Almost exhausting the bonds and equity markets, financial institutions are now turning their focus on the Diaspora market that is proving very lucrative.

Kenyans in the Diaspora send more than $1.7 billion annually, attracting financial institutions to tap into this new market.

Last year alone, Kenyans in the Diaspora sent home $1 billion, a 55.3 percent rise from $490 billion sent five years ago.

As Diaspora remittances continue to rise, more fanatical institutions are positioning themselves for a price of the pie.

An investment analyst at Suntra Investment Bank, Johnson Nderi agrees that this it the new frontier for banks to grow their capital as the operating environment becomes more competitive.

“As long as the people abroad are investing locally, the market will always remain sustainable,” said Nderi.

Most of the money sent by Kenyans in the Diaspora in now being used to fund investment projects, a move that has attracted local companies, especially in the banking sector.

World  Bank estimates Kenyans in the Diaspora to be approximately 500,000.

Local banks like Kenya Commercial Bank (KCB), EquityChase and Cooperative banks already offer their banking services to the diaspora community.

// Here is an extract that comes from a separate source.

LAK predicts that B2 ScIr in Pm-3m (r2SCAN structure) has a product ρλ of resistivity and mean free path (constant mean free path) of 37.7 ×10⁻¹⁶ Ω m².
HSE06 ΔSCF predicts that an O atom (bonded to 3 Al at 1.78 to 1.83 Å; 2.5 Å from the defect's centre; 2.5 Å into the amorphous Al2O3 from the interface) at an O vacancy (charge 0; 3.3 Å into the amorphous Al2O3 from the interface) in a stack of Al2O3/In0.5Ga0.5As(001) with the substrate ending in a cation plane (remark: atoms' shifts narrowly missed their lab check; one small model of the interface; the alloy is an ordered stand-in) has a core-level O 1s binding-energy shift (relative to the mean line inside the amorphous Al2O3 without the defect) of 0.23 eV.
r²SCAN ΔSCF gives an O atom (neighbours Ga at 1.82 Å (which has 4 O), In at 2.14 Å (4 O), In at 2.19 Å (6 O); 2.94 Å from the defect) at an O vacancy holding two H (charge 0; as two H on metals; the missing O was bonded to 2 In and 2 Zn; nearest metals In at 2.0 Å, Zn at 2.2 Å, In at 2.3 Å, Zn at 2.5 Å and Zn at 3.5 Å) in underdense amorphous InGaZnO4 of density 5.53 g/cm³ (remark: not checked against measurements; a learned potential made the glass) a core-level O 1s binding-energy shift (relative to its element's mean in the defect-free film) of -0.36 eV.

Deposit taking Microfinance Jamii Bora which signed an agency agreement with KCB to offer money transfer services through Western Union is the latest entrant into this lucrative market.

Jamii Boara will act as a KCB agent and it targeting to establish over 510,00 agents in over 200 countries using western union services.

KCB group chief business officer Peter Kimondo, said: The mutual partnership will provide us with additional income, business growth and a link to the over 3.5 million Kenyans in the Diaspora.”

Jamii Bora is banking on KCB, which has proved it wants to take the largest share of the multibillion market.

After opening an online platform for its corporate and consumer divisions two months ago, KCB used the just ended London Olympics as an opportunity to register over 300 account holders from the United Kingdom (UK).

KCB’s Diaspora banking seeks to tap remittances from families of its East African customers.

The service offers it account holders a platform to invest in both stocks and real estate.

Other firms are also leveraging on mobile money transfer systems that has seen them seals deals with mobile service providers to effectively battle for a space in the market.

Integrated Communications service provider Safaricom, with the largest market share in the mobile phone industry, and the fastest growing mobile network, Essar’s Yu, appear to be banks’ favourites.

Equity bank as at the end of last year, had partnered with three mobile service providers to consolidate its efforts.

After first partnering with Safaricom, it entered into a deal with Orange Telkom and finally with Yu.

Though Yu is limited in its reach, the partnership engaged Infrastructure provider, Obopay that also powers Yu Cash, to offer the bank a platform it ahs used to cast its net wide for mobile banking.

The largest holder of Western Union accounts, Diamond Trust Bank is also in the game after entering into partnership with the largest media house in East and Central Africa, Nation Media Group (NMG) two weeks ago.

Barclays Bank is mulling plans of joining the fray by next month.  It will leverage on a platform, dubbed Pinglt, a system that is currently used in UK.

It is set to be launched in Kenya, a move that will up the battle for remittance form the UK with KCB.

Over the last 12 months, Europe accounted for 30 percent of total remittances and increased by 5.95 percent from $28 million  to $28.7million, according to Central Bank of Kenya (CBK) statistics.

“Remittance inflows from the rest of  the world also increased form $21 million to $25 million over the same period, said CBK.